Any hopes for an early rebound in oil following last week's torrid plunge in WTI and Brent appear to be dashed, at least at the open, when WTI promptly tumbled below $48/barrel.
While there have been no materal adverse catalysts over the weekend, three factors are being mentioned by Sunday night trading desks as drivers behind the latest seloff.
First: price momentum has simply persisted from the Friday US selloff, as Asian funds catch up to the US action.
Second, some have pointed to a report by JPM's Nikolaos Panigirtzoglou from Friday evening, which warns of "commodity downside" as a result of persistent near-record net long futures positioning, and warns that "a pending normalization/mean-reversion of spec positions in commodity futures has begun." Here are some of the reports highlights:
- Spec positions stood at pretty elevated levels as of last Tuesday March 7th, the latest available snapshot, suggesting that this normalization is at its beginning rather than its end phase.
- Even if we assume that the change in the open interest since last Tuesday reflects entirely a build up of short spec positions or a reduction of long spec positions, the commodity position overhang would remain.
- This pending mean reversion in commodity spec positions is unlikely to be prevented by the growth of commodity index products.
- In our opinion, the demand for long positions in commodity futures contracts created by passive commodity index products acts merely as a background force.
- Mean reversion is primarily driven by active investors such as hedge funds and in particular CTAs.
- Simple return momentum trading models suggest that CTAs are turning incrementally more negative across most commodities.
- We get a similar overbought picture in commodity equities, by looking at the short interest of the biggest commodity stocks in world equity markets.
- Therefore any further unwinding of commodity futures positions is likely to be accompanied by an increase in the short interest of commodity stocks.
A third possible catalyst for the drop is the yet another prominent voice in the oil industry has slammed the OPEC gambit, this time Leonardo Maugeri, a "Senior Fellow with the Geopolitics of Energy Project and the Environment and Natural Resources Program at the Harvard Kennedy School’s Belfer Center", though better known as the former head of strategy at Italian energy giant, Eni. His reported is titled simply "OPEC’s Misleading Narrative About World Oil Supply" and as the title suggests, Maugeri is the latest to point out that the OPEC emperor is naked and that OPEC's actions have, at best, served as psychological support to oil prices:
At a time when energy market headlines focus mainly on OPEC cuts, observers may be forgiven for concluding that a supply crunch and higher prices are imminent. On the contrary, there is still too much oil in global markets. In this context, OPEC production cuts (which notably fall short of the original target envisaged by the organization) appear to serve mainly as a psychological support to oil prices.
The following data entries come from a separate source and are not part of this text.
| Crystal | Space group | Case | Functional | Remark | Result | observed |
|---|---|---|---|---|---|---|
| cubic ScIrCoGe | F-43m, No. 216 | on the lattice of ScIrCoSn | r2SCAN | - | mean distance to the nearest neighbour 2.754 Å; mean distance from the Ge site to its 8 nearest neighbours 2.754 Å | - |
| tetragonal Ag3Zn2F7 | I4/mmm, No. 139 | at 16 GPa | r2SCAN | doubtful | hole mass (harmonic mean over directions) 3.064 m_e | - |
| monoclinic C2Br3N | P21/c, No. 14 | at 1.5 GPa | LDA | - | volume 21 Å³/atom | - |
| orthorhombic In3Al3PSb5 | Pmm2, No. 25 | - | PET-MAD-S 1.6 (machine-learned potential) | doubtful: it relaxed to a cell whose proportions differ from the given one's by over 8% | shear modulus (Hill average) 24.32 GPa; Young's modulus (Hill average) 63.11 GPa; Poisson's ratio (Hill average) 0.298; longitudinal speed of sound in a polycrystal 3.765 km/s; transverse speed of sound in a polycrystal 2.021 km/s; elastic Debye temperature 230.5 K | - |
| trigonal CdTiN2 | P3m1, No. 156 | on the lattice of ZnTiN2 | r2SCAN+rVV10 | - | hole mass (harmonic mean over directions) 0.427 m_e | - |
| tetragonal CoCu3In4 | P4/mmm, No. 123 | - | MACE-MPA-0 (machine-learned potential) | doubtful: it relaxed to a cell whose proportions differ from the given one's by over 8% | elastic constant C44 15.25 GPa; Poisson's ratio (Hill average) 0.440 | - |
| cubic Rb3RhH6 | Fm-3m, No. 225 | at 1.5 GPa | LMBJ | - | computed smallest direct gap 4.258 eV | - |
| hexagonal LuIrAl | P-62m, No. 189 | - | LDA | - | computed band gap 0.0 eV | - |
| trigonal Nb2TiWC4 | P3m1, No. 156 | - | r2SCAN | - | density of states within about 0.2 eV of the Fermi level 0.532 states/eV per atom | - |
| trigonal CaH2Te2 | P-3m1, No. 164 | - | r2SCAN | - | hole mass (harmonic mean over directions) 0.589 m_e | - |
| tetragonal CsCdCl2Br | P4/mmm, No. 123 | - | r2SCAN | - | shear modulus (Hill average) 16.15 GPa; Young's modulus (Hill average) 41.79 GPa; elastic constant C11 60.74 GPa; elastic constant C12 23.38 GPa; elastic constant C13 18.96 GPa | - |
| monoclinic LiC2S2 | C2/m, No. 12 | - | GW (G0W0@r2SCAN) | - | computed band gap 2.1 eV | - |
| tetragonal Na3AlF6 | I4/mmm, No. 139 | at 10 GPa | r2SCAN | - | volume 12 Å³/atom | Na3AlF6 (P21/c) at ambient pressure: volume 11.75 Å³/atom (diffraction) |
| NbMoGa6 | P4/mmm | - | LDA | - | computed band gap 0.0 eV | - |
| tetragonal HfTiRh6 | P4/mmm, No. 123 | +2.4% biaxial strain in the (001) plane | r2SCAN | - | strain normal to the (001) plane -2.382 % | - |
| rhombohedral WC2 | R-3m, No. 166 | - | r2SCAN+SOC | - | computed band gap 0.0 eV | - |
| rhombohedral BaCaBiBr | R-3m, No. 166 | -3% uniaxial strain along [1-100] | PBEsol | - | computed smallest direct gap 1.839 eV | - |
| trigonal Sc2CdGeO5 | P3m1, No. 156 | on the lattice of Sc2ZnGeO5 | rev-vdW-DF2 | - | median energy of the optical transitions 5.798 eV | - |
| VReSe4 | Cm | at 4 GPa | r2SCAN+D3(BJ) | - | volume 19 Å³/atom | - |
| orthorhombic Hf3ZrSb4O2 | Amm2, No. 38 | - | PBEsol | - | energy of formation -1.0 eV/atom | - |
| SnO2 | Fd-3m | -3.6% uniaxial strain along [110] | PBEsol | - | volume 15 Å³/atom | unstrained SnO2 (P42/mnm): volume 11.92 Å³/atom (diffraction) |
| D019 WCo3 | P63/mmc, No. 194 | -2.4% biaxial strain in the (0001) plane | HSEsol | doubtful | volume 11 Å³/atom | unstrained WCo3 (P63/mmc): volume 11.69 Å³/atom (diffraction) |
| tetragonal Ti2Rh2Co2ZnAl | P-4m2, No. 115 | - | r2SCAN | - | density of states within about 0.2 eV of the Fermi level 0.578 states/eV per atom; shear modulus (Hill average) 69.98 GPa; Young's modulus (Hill average) 188.6 GPa; elastic constant C11 331.3 GPa; elastic constant C12 102.2 GPa; elastic constant C13 183.2 GPa | - |
| cubic K2TaRuO6 | Fm-3m, No. 225 | - | MACE-MPA-0 (machine-learned potential) | not the ground state | bulk modulus 166 GPa | - |
| rhombohedral RbCoS2 | R-3m, No. 166 | - | PBEsol | - | bulk modulus 74 GPa | - |
| rhombohedral Rh3PtAl4 | R-3m, No. 166 | - | PET-OMat-S (machine-learned potential) | - | lowest optical phonon at the zone centre (negative if imaginary) 97.88 cm⁻¹ | - |
| cubic Mn7Sn | Fm-3m, No. 225 | - | PET-OMat-S (machine-learned potential) | - | energy of formation 0.1 eV/atom | - |
| tetragonal Pb4MnSe2Te3 | I4mm, No. 107 | -1.2% biaxial strain in the (001) plane | r2SCAN+rVV10 | not the ground state | computed band gap 0.5 eV | - |
| trigonal Nb3TiC2Ge2 | P3m1, No. 156 | - | PET-MAD-S 1.6 (machine-learned potential) | - | elastic constant C44 146.9 GPa; Poisson's ratio (Hill average) 0.291; longitudinal speed of sound in a polycrystal 6.175 km/s; transverse speed of sound in a polycrystal 3.354 km/s; elastic Debye temperature 462.4 K | - |
| monoclinic HfZrS3Se | Pm, No. 6 | - | vdW-DF2 | - | energy of formation -1.7 eV/atom | - |
| hexagonal LiSr2AgP2 | P-6m2, No. 187 | - | PBEsol | - | volume 22 Å³/atom | - |
| Ba2FeNbO6 | P4/mmm | P4/mmm order with 33% unlike pairs | PBEsol+DMFT | - | largest lasting moment of a d shell in the paramagnet 4.577 μB; largest instantaneous moment of a d shell 4.623 μB | - |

First-principles data

a-SiO2 slab with 4.1 surface OH per nm², reaction [C2H3O2]* + Ru(PhEt)(Et-chd) → [C2H3O2]Ru(PhEt)* + Et-chd (Ru(PhEt)(Et-chd) = (1-ethyl-1,4-cyclohexadiene)(ethylbenzene)ruthenium) at a full inhibitor layer of acetic acid (bound by AcOH + OH* → C2H3O2* + H2O; 3.4 per nm²), 1.45 nm² cell, gas at 10 Pa; transition-state theory on rev-vdW-DF2//r2SCAN+rVV10 (remark: not checked against measurements; from a constrained structure, not a true saddle; one patch of a glass that a learned potential made; the products lie above the transition state; the slab has a lower form; with estimated vibrations); Arrhenius parameter Ea for the rate constant from the adsorbed state at 250 °C: 2.36 eV; log10 k_fwd (k_fwd in s⁻¹, adsorbed reactant) at 250 °C: -9.8; log10 of the reactive sticking probability at 250 °C: -23.2
bare W(110), reaction MoCl5 → MoCl5* (between the inhibitors) at a full inhibitor layer of hexanethiol (bound by HexSH → C6H13S* + ½ H2; 6.1 per nm²), less one molecule per cell,, 1.48 nm² cell, gas at 10 Pa; transition-state theory on r2SCAN+rVV10 (remark: not checked against measurements; each molecule is taken to wait as the bound ion; from a constrained structure, not a true saddle; the adsorbed precursor is ionized, so this holds only at about one per cell; the inhibitors move aside, over an unknown barrier; the reference layer relaxed to a lower form; the top may be a constrained point on the way into the layer; with estimated vibrations); Arrhenius parameter Ea for the rate constant from the adsorbed state at 400 °C: 1.13 eV; log10 of the prefactor of the reaction from the adsorbed state in s⁻¹ at 400 °C: 12.2; log10 k_fwd (k_fwd in s⁻¹, adsorbed reactant) at 400 °C: 3.7
a-Al2O3 slab with 7.2 surface OH per nm², reaction O-H* + BuCN → O-(BuCN·H)* (BuCN = pentanenitrile), 1.11 nm² cell, gas at 10 Pa; transition-state theory on r2SCAN+rVV10 (remark: this method missed its lab check on sticking probabilities; a higher saddle may lie on the way; one patch of a glass that a learned potential made; the slab has a lower form); Arrhenius parameter Ea for the rate constant from the adsorbed state at 250 °C: 1.25 eV; log10 of the prefactor of the reaction from the adsorbed state in s⁻¹ at 250 °C: 11.6; log10 k_fwd (k_fwd in s⁻¹, adsorbed reactant) at 250 °C: -0.4; log10 of the reverse rate constant in s⁻¹ at 250 °C: 5.2; log10 of the site-normalized forward reaction rate in s⁻¹ at 250 °C, treating the reaction as irreversible: -3.5
amorphous Si3N4 with 4.3 NH2 and 4.3 NH per nm², reaction N-H* + Hf(NMe2)4 → N-Hf(NMe2)3* + HNMe2 (Hf(NMe2)4 = tetrakis(dimethylamido)hafnium) at a full inhibitor layer of butylamine (bound by BuNH2 → C4H11N*; 1.7 per nm²), less one molecule per cell,, 1.16 nm² cell, gas at 10 Pa; transition-state theory on r2SCAN+rVV10 (remark: not checked against measurements; its edge-sharing tetrahedra may be unusually reactive; one patch of a glass that a learned potential made; the slab has a lower form; with estimated vibrations); Arrhenius parameter Ea for the rate constant from the adsorbed state at 250 °C: 0.38 eV; log10 of the prefactor of the reaction from the adsorbed state in s⁻¹ at 250 °C: 13.1; log10 k_fwd (k_fwd in s⁻¹, adsorbed reactant) at 250 °C: 9.5; log10 of the reactive sticking probability at 250 °C: -0.6
Ru(0001) (clean surface), reaction MoCl5 → MoCl4* + Cl* at a full inhibitor layer of acetic acid (bound by AcOH → C2H3O2* + ½ H2; 7.6 per nm²), 1.57 nm² cell, gas at 10 Pa; transition-state theory on optB88-vdW//r2SCAN+rVV10 (remark: not checked against measurements; each molecule is taken to wait as the bound ion; the adsorbed precursor is ionized, so this holds only at about one per cell; the inhibitors move aside, over an unknown barrier; with estimated vibrations); Arrhenius parameter Ea for the rate constant from the adsorbed state at 400 °C: 2.36 eV; log10 k_fwd (k_fwd in s⁻¹, adsorbed reactant) at 400 °C: -6.2; log10 of the site-normalized forward reaction rate in s⁻¹ at 400 °C, treating the reaction as irreversible: -8.4
a-HfO2 slab with 6.7 surface OH per nm², reaction O-H* + HfCp(NMe2)3 → O-Hf(C5H5)(NMe2)2* + HNMe2 (HfCp(NMe2)3 = (cyclopentadienyl)tris(dimethylamido)hafnium) at a full inhibitor layer of 3-hexyne (bound by hexyne + H* → C6H11*; 2.5 per nm²), 1.19 nm² cell, gas at 10 Pa; transition-state theory on rev-vdW-DF2//r2SCAN+rVV10 (remark: not checked against measurements; a surface atom is drawn up, over an unknown barrier; an unconfirmed saddle; one patch of a glass that a learned potential made; with estimated vibrations); Arrhenius parameter Ea for the rate constant from the adsorbed state at 250 °C: 2.17 eV; log10 k_fwd (k_fwd in s⁻¹, adsorbed reactant) at 250 °C: -12.8; log10 of the reverse rate constant in s⁻¹ at 250 °C: 7.3; log10 of the reactive sticking probability at 250 °C: -26.3
bare TiN(100) surface, reaction Hthd → thd* + H* (by O-H scission, with the H going to the surface's N; Hthd = 2,2,6,6-tetramethyl-3,5-heptanedione (enol)), 1.78 nm² cell, gas at 10 Pa; transition-state theory on rev-vdW-DF2//r2SCAN+rVV10 (remark: this method missed its lab check on sticking probabilities; a structure isn't fully relaxed; the path was followed in a higher electronic state); Arrhenius parameter Ea for the rate constant from the adsorbed state at 250 °C: 0.76 eV; log10 k_fwd (k_fwd in s⁻¹, adsorbed reactant) at 250 °C: 7.1; log10 of the reverse rate constant in s⁻¹ at 250 °C: 7.5; log10 of the site-normalized forward reaction rate in s⁻¹ at 250 °C, treating the reaction as irreversible: 4.2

... the global oil market remains highly vulnerable to the actual status of oil supplies. There’s a paradox: so far, OPEC’s effort to convey the message of an exceptional level of compliance with cuts has helped sustain oil prices—but in so doing it has also incentivized oil output increases in many countries. The United States is by far the main beneficiary of such price support. In early February, almost all US shale oil producers have presented plans to strongly increase their shale oil output in the course of 2017.
To make matters worse, a heavy global refinery maintenance of around 3 mbd—concentrated in March and April—would lower crude demand and could add to temporary crude builds. When it starts to ease, the OPEC and non-OPEC cuts will be close to expiration—June 30, 2017.
Whatever the reason, for now the selling has continued, and if JPM is correct and momentum and trend chasing CTAs are now in charge, the next level may be far - and sharply - lower from current prices.